23 May '22

Pulling apart Zoom attendance csv dumps in tidy R

My team ran some Zoom training last week and today I needed to figure out who actually attended across all the days, and for how long.

Zoom can give you a csv dump of all attendees but doesn’t provide the aggregations I was after, so I hacked up a little script (in tidy R) to do it. If you ever want to do something similar, feel free to use it (MIT Licence).

read_zoom_attendance_csv = function(filename){
  read_csv(filename, show_col_types = FALSE) %>%
    # I only needed the date, not the actual start time, so I didn't bother parsing
    # the full datetime + timezone string that Zoom gives
    mutate(date = parse_date(str_sub(`Join Time`, end = 10), format = "%m/%d/%Y")) %>%
    # this isn't necessary, but I like shorter column names
    rename(name = `Name (Original Name)`, email = `User Email`, duration = `Duration (Minutes)` ) %>%
    # I'm only intrested in these columns
    select(name, email, date, duration) %>%
    # this isn't necessary, but handy if individuals have signed in with
    # slightly different names on different days (requires eyeballing the data)

**Exercise tasks:**
**a)** Which four columns does the select() call keep in the post on Zoom attendance csv dumps? List them all.
**b)** Using the post on Zoom attendance csv dumps, answer each of these briefly.
(i) Under which licence is the script offered?
(ii) To what value is show_col_types set in the read_csv call?
(iii) What format string does parse_date receive?

**Supplied data:**

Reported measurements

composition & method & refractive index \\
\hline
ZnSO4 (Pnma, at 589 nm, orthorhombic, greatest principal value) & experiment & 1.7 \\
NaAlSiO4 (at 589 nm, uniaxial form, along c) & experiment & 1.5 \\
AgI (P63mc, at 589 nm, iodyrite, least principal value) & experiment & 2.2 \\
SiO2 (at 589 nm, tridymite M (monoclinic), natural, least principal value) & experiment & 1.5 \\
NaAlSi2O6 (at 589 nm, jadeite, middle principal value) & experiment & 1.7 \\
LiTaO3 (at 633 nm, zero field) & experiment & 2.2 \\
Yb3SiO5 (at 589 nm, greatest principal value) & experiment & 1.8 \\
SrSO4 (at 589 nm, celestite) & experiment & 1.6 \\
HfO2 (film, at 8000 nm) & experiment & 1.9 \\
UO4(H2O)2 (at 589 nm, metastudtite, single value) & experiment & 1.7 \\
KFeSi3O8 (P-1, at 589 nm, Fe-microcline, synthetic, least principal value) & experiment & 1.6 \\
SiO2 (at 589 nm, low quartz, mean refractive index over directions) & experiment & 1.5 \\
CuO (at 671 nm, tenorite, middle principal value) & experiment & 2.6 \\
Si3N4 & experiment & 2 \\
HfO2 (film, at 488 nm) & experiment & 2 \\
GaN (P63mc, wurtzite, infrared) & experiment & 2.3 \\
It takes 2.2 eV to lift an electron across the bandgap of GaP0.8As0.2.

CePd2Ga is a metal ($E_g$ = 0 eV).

**Answer list:**
**a)**
- name
- email
- date
- duration

**b)**
(i) MIT Licence
(ii) FALSE
(iii) "%m/%d/%Y"